Best Food Writing is the place where readers and food writers meet to celebrate the most delicious prose of the year—serving up everything to whet your appetite from entertaining blogs to provocative journalism. This year's edition includes food writing stars (Michael Pollan, Pete Wells, and Jonathan Gold) as well as intriguing new voices (Matt Goulding and Erin Byers Murray) and celebrated chef-writers (Gabrielle Hamilton and Eddie Huang) for yet another collection of "strong writing on fascinating topics that will appeal to foodies and essay lovers alike" (Kirkus Reviews).

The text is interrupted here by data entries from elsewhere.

Task: estimate the ML-r2SCAN+rVV10 with HSE06 band edges result for CoAl(110) on La2SiO5(100) (X1 oxyorthosilicate structure).
Answer: electron barrier 2.69 eV

Q: What does ML-r2SCAN+rVV10 with HSE06 band edges give for the fluorite-structured SrF2(111)–Ir(111) interface?
A: The electron barrier is 4.30 eV.

Q: What does ML-r2SCAN+rVV10 with HSE06 band edges give for Cmcm Ca3VN3(010) on I4/mmm Li2CN2(101)?
A: The valence offset (film less substrate) is 2.14 eV.

Task: estimate the ML-r2SCAN+rVV10 with HSE06 band edges result for the delafossite-structured CuAlO2(01−12)–Au(111) interface.
Answer: electron barrier 2.04 eV

Task: estimate the ML-r2SCAN+rVV10 with HSE06 band edges result for the ThP(100)/SrHfO3(010) interface (remark: this method failed a lab check).
Answer: electron barrier 0.99 eV

Q: What does ML-r²SCAN give for Zr6FeAl2 on β-Ga2O3(100)?
A: The interface energy is -3.32 J/m².

Q: What does ML-r2SCAN+rVV10 with HSE06 band edges give for Pt3Sn(111) on SrF2(111) (fluorite structure)?
A: The electron barrier is 4.11 eV.

Task: estimate the ML-r2SCAN+rVV10 with HSE06 band edges result for monolayer Sb2Te3 on Ag(111) (remark: this method failed a lab check).
Answer: electron barrier -0.32 eV

Q: What does ML-r²SCAN give for ZrMg2Rh (Cmcm)?
A: The shear modulus is 33.9 GPa.

Task: estimate the ML-r²SCAN result for a (105)-oriented surface of Hf3B4 (Immm).
Answer: surface energy 2.97 J/m²

Q: What does ML-r2SCAN+rVV10 with HSE06 band edges give for monolayer α-In2Se3 (octahedral In down) on Zn(10-10) (remark: this method failed a lab check)?
A: The electron barrier is -0.49 eV.

Task: estimate the ML-r²SCAN result for AgBOF2 (P2_1/c).
Answer: static dielectric constant 5.96

Task: estimate the ML-HSE result for a (11-1)-oriented surface of Zn2Cr3FeO10 (P-1) (from the bulk band edges).
Answer: ionization energy 7.30 eV

Q: What does ML-r²SCAN give for Ni2Ir11CdGe12Bi2 (P-3m1)?
A: The formation energy is -0.25 eV per atom.

Q: What does ML-r2SCAN with HSE06 band edges give for the Ti4P3/GaN(000-1) interface (remark: this method failed a lab check)?
A: The electron barrier is 0.69 eV.

Task: estimate the ML-r2SCAN with HSE06 band edges result for a fluorine substitutional on sulfur in La2S3 (Ia-3) (growth conditions giving the lowest defect formation energy) (remark: further charges may be stable).
Answer: formation energy with Fermi level in mid gap -0.18 eV

Q: What does ML-r²SCAN give for Pr3WO6Br3 (P6_3/m)?
A: The static dielectric constant is 16.1.

Q: What does ML-r²SCAN give for NaCaYF6 (P3)?
A: The predicted band gap is 7.71 eV.

Q: What does ML-r²SCAN give for Ni8Sn3 (C2/m)?
A: The bulk modulus is 180 GPa.

Q: What does ML-r2SCAN+rVV10 with HSE06 band edges give for a GeS(001)/CdSiAs2(110) stack?
A: The valence offset (film less substrate) is -0.12 eV.

Task: estimate the ML-r2SCAN+rVV10 result for the (011) surface of CS2 (Cmce).
Answer: surface energy 0.11 J/m²

Task: estimate the ML-r2SCAN+rVV10 result for the MnP-structured NiGe(210)–La(111) interface (remark: this method failed a lab check).
Answer: work of separation 2.91 J/m²

Q: What does ML-r2SCAN+rVV10 with HSE06 band edges give for a Ca2PI(10-11)/Ba3TiS5(001) stack?
A: The valence offset (film less substrate) is 0.28 eV.

Q: What does ML-r²SCAN give for a neutral copper vacancy in K2VCu8S9 (P-3m1) (Cu-rich limit)?
A: The formation energy is 0.65 eV.

Q: What does ML-r²SCAN give for the amorphous SiO2/HfO2 interface modified by an oxide layer of 75 at.% Zr and 25 at.% P on a cation basis (remark: a learned potential made the glass; this method failed a lab check; the HfO2 is largely crystalline)?
A: The threshold shift is -0.179 V.

Q: What does ML-r²SCAN give for a solid solution of lithium in molybdenum at a temperature of 550 K?
A: The free energy of segregation to grain boundaries is -0.58 eV.

Task: estimate the ML-r2SCAN+U result for CaFe2MoO2F8 (Pmn21).
Answer: formation energy -2.82 eV per atom

Task: estimate the ML-r2SCAN+rVV10 result for a (01-14)-oriented surface of Ni4PdPtW5 (P-3m1).
Answer: work function 4.99 eV

Q: What does ML-r²SCAN give for Fe3CoZr glass (remark: a learned potential made the glass)?
A: The density is 7.63 g/cm³.

Q: What does ML-r2SCAN+rVV10 give for Na8LaYHo6Te16 (Cmc21)?
A: The bulk modulus is 34.6 GPa.

Task: estimate the ML-r2SCAN+rVV10 result for Na2Ba(O2)2 (P2/c).
Answer: formation energy -1.59 eV per atom

Task: estimate the ML model of a dielectric-dependent hybrid + SOC result for the interface of Ba0.5Ca0.5SnO3 with Ba0.5Pb0.5HfO3 on BaSnO3(001) (remark: this method failed a lab check).
Answer: hole barrier from the first layer into the second -1.03 eV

a ReO3-type ScF3(110)/B3 BeTe(110) heterostructure was studied in ML-r2SCAN+rVV10 with HSE06 band edges, where its valence offset (film less substrate) equals -6.38 eV.
a cubic SrZrO3(110)/rhombohedral NaHoS2(0001) heterostructure, lattice match 2 was studied in ML-r2SCAN+rVV10 with HSE06 band edges (remark: 4f levels left out), where its valence offset (film less substrate) equals -2.04 eV.
a cubic SnF3(100)/hexagonal BeO(10-10) heterostructure, lattice match 2 was studied in ML-r2SCAN+rVV10 with HSE06 band edges, where its valence offset (film less substrate) equals 0.67 eV.
Within ML-r2SCAN+rVV10 with HSE06 band edges, R-3m RbLuS2(0001) on P63/m Ca5As3O12F(11-20) is found to have a valence offset (film less substrate) of 3.85 eV.
a rhombohedral Sr3P2O8(0001)/tetragonal BaTiO3(110) heterostructure was studied in ML-r2SCAN+rVV10 with HSE06 band edges, where its valence offset (film less substrate) equals 0.18 eV.
a hexagonal Si3N4(10-10)/trigonal CaMg2N2(0001) heterostructure was studied in ML-r2SCAN+rVV10 with HSE06 band edges, where its valence offset (film less substrate) equals -1.07 eV.
Within ML-r2SCAN+rVV10 with HSE06 band edges, a monoclinic MnPS3(001)/B1 MgO(100) heterostructure is found to have a valence offset (film less substrate) of -0.45 eV.
a tetragonal AgAlS2(101)/chalcopyrite AgInTe2(110) heterostructure was studied in ML-r2SCAN+rVV10 with HSE06 band edges, where its valence offset (film less substrate) equals -1.08 eV.
Within ML-r2SCAN+rVV10 with HSE06 band edges, P-4m2 AlInP2(112) [zincblende (110)] on I-42d CuInS2(110) is found to have a valence offset (film less substrate) of -0.08 eV.
Within ML-r2SCAN+rVV10 with HSE06 band edges, P4/nmm CaHI(001) on P63/mmc MoTe2(0001) is found to have a valence offset (film less substrate) of -1.62 eV.
P31c Ge3N4(10-10) on Fd-3m Ge(111) was studied in ML-r2SCAN+rVV10 with HSE06 band edges, where its valence offset (film less substrate) equals -1.81 eV.
Fm-3m KBr(100) on Pmc21 AlInN2(010) [wurtzite (10-10)] was studied in ML-r2SCAN+rVV10 with HSE06 band edges, where its valence offset (film less substrate) equals -1.92 eV.
Within ML-r2SCAN+rVV10 with HSE06 band edges, Fm-3m CaO(100) on I4/mmm Cs2HgO2(001) is found to have a valence offset (film less substrate) of 0.31 eV.
Within ML-r2SCAN+rVV10 with HSE06 band edges, a rhombohedral MgCN2(01-12)/tetragonal LuPO4(100) heterostructure is found to have a valence offset (film less substrate) of 2.13 eV.
Within ML-r2SCAN+rVV10 with HSE06 band edges, P-1 HfZrO4(101) [baddeleyite (-101)] on R-3c Al2O3(01-12), fit 2 is found to have a valence offset (film less substrate) of 0.54 eV.
Within ML-r2SCAN+rVV10 with HSE06 band edges, a B1 LiH(100)/rhombohedral Ga7Te10(01-12) heterostructure is found to have a valence offset (film less substrate) of -0.84 eV.
Within ML-r2SCAN+rVV10 with HSE06 band edges, Pnma SrCO3(100) on P41212 MgAs4(100) is found to have a valence offset (film less substrate) of -3.17 eV.
an orthorhombic perovskite BaTiO3(100)/tetragonal CdSnP2(110) heterostructure, lattice match 3 was studied in ML-r2SCAN+rVV10 with HSE06 band edges, where its valence offset (film less substrate) equals -2.23 eV.
a tetragonal Sr2ZnN2(001)/orthorhombic Ag2SeO4(001) heterostructure was studied in ML-r2SCAN+rVV10 with HSE06 band edges, where its valence offset (film less substrate) equals 1.48 eV.
a palmierite-type Ba3V2O8(0001)/monoclinic SrBiO3(10-1) heterostructure was studied in ML-r2SCAN+rVV10 with HSE06 band edges, where its valence offset (film less substrate) equals -2.28 eV.
a pyrochlore-type La2Zr2O7(110)/cubic Si(111) heterostructure, lattice match 2 was studied in ML-r2SCAN+rVV10 with HSE06 band edges, where its valence offset (film less substrate) equals -3.15 eV.
Within ML-r2SCAN+rVV10 with HSE06 band edges, a rhombohedral Ba3As2O8(01-12)/cubic Si(100) heterostructure is found to have a valence offset (film less substrate) of -3.96 eV.
Fddd Sc2Se3(001) on R-3m ScAlCO(01-12) was studied in ML-r2SCAN+rVV10 with HSE06 band edges, where its valence offset (film less substrate) equals -0.80 eV.
Within ML-r2SCAN+rVV10 with HSE06 band edges, an orthorhombic GeAsSe(001)/trigonal AgScSe2(10-10) heterostructure is found to have a valence offset (film less substrate) of -0.50 eV.
a chalcopyrite AgAlTe2(101)/tetragonal Ba2CaWO6(110) heterostructure was studied in ML-r2SCAN+rVV10 with HSE06 band edges, where its valence offset (film less substrate) equals 2.69 eV.
a tetragonal AgInSe2(101)/hexagonal ZnO(11-20) heterostructure was studied in ML-r2SCAN+rVV10 with HSE06 band edges, where its valence offset (film less substrate) equals 1.47 eV.
I4/mmm Ca2ZnN2(110) on Cmc21 Si2N2O(110) was studied in ML-r2SCAN+rVV10 with HSE06 band edges, where its valence offset (film less substrate) equals 1.67 eV.
Within ML-r2SCAN+rVV10 with HSE06 band edges, an orthorhombic perovskite BaTiO3(100)/orthorhombic CdP2(010) heterostructure, lattice match 2 is found to have a valence offset (film less substrate) of -2.51 eV.
a hexagonal SrP(10-10)/rhombohedral La4Ti3O12(10-14) heterostructure was studied in ML-r2SCAN+rVV10 with HSE06 band edges, where its valence offset (film less substrate) equals 3.26 eV.
a rhombohedral NaScO2(10-11)/anosovite-type Ta3N5(001) heterostructure was studied in ML-r2SCAN+rVV10 with HSE06 band edges, where its valence offset (film less substrate) equals -1.98 eV.
Within ML-r2SCAN+rVV10 with HSE06 band edges, C2/m In2Ge2O7(110) on R-3m NaRhO2(10-14) is found to have a valence offset (film less substrate) of -2.43 eV.
Within ML-r2SCAN+rVV10 with HSE06 band edges, a monoclinic MgWO4(110)/rhombohedral Sr3P2O8(01-12) heterostructure is found to have a valence offset (film less substrate) of -0.31 eV.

Contributors include: Katie Arnold-Ratcliff, Elissa Altman, Karen Barichievy, Peter Barrett, Dan Barry, Edward Behr, Alan Brouilette, Tim Carman, Bethany Jean Clement, Aleksandra Crapanzano, Sarah DiGregorio, Barry Estabrook, Kim Foster, Ian Froeb, Jonathan Gold, Diane Goodman, Matt Goulding, Paul Graham, Dara Moskowitz Grumdahl, Gabrielle Hamilton, Tim Hayward, Bernard Herman, Eddie Huang, Rowan Jacobsen, John Kessler, Todd Kliman, Corby Kummer, Francis Lam, J. Kenji Lopez-Alt, Tracie McMillan, Joy Manning, Brett Martin, Erin Byers Murray, Kim O'Donnel, Kevin Pang, Carol Penn-Romine, Michael Pollan, Michael Procopio, Steven Rinella, Hank Shaw, Katharine Shilcutt, Erica Strauss, Mike Sula, John Swansburg, Molly Watson, Pete Wells, Katherine Wheelock, Chris Wiewiora, Lily Wong
Editor Hughes's annual anthology has once again successfully captured the mood in today's food world. "The season of foam and gels has passed," she reflects in the introduction, "and the Year of the Pork Belly has given way to the Year of Kale." What follows is a collection of essays by bloggers, journalist, big name chefs and foodies alike all published within the last year. Highlights include Michael Pollan's "Step Two: Saute Onions and Other Aromatic Vegetables," Jonathan Gold's profile of Kogi co-founder Roy Choi entitled "The King of the Food Trucks Hits Hawaii," and Brett Martin's GQ article "Good Food Everywhere." Edward Behr meditative essay "Slow Cooking, Slowing Eating" is especially powerful. He writes, "Slowness really means living at the right speed for whatever you are doing, living more in the present moment, rather than looking always ahead to the next thing It means you pay attention." This eclectic anthology would not be complete, however, without occasional paeans to questionable food items. Katharine Shilcutt, for example, writes about McDonald's in "I Ate My First McRib, and I Regret It." Dan Barry bemoans the Hostess bankruptcy in "Back When a Chocolate Puck Tasted, Guiltily, like America." Pieces like these add lightness and levity to the volume as a whole. They provide necessary balance, making it informative as well as entertaining.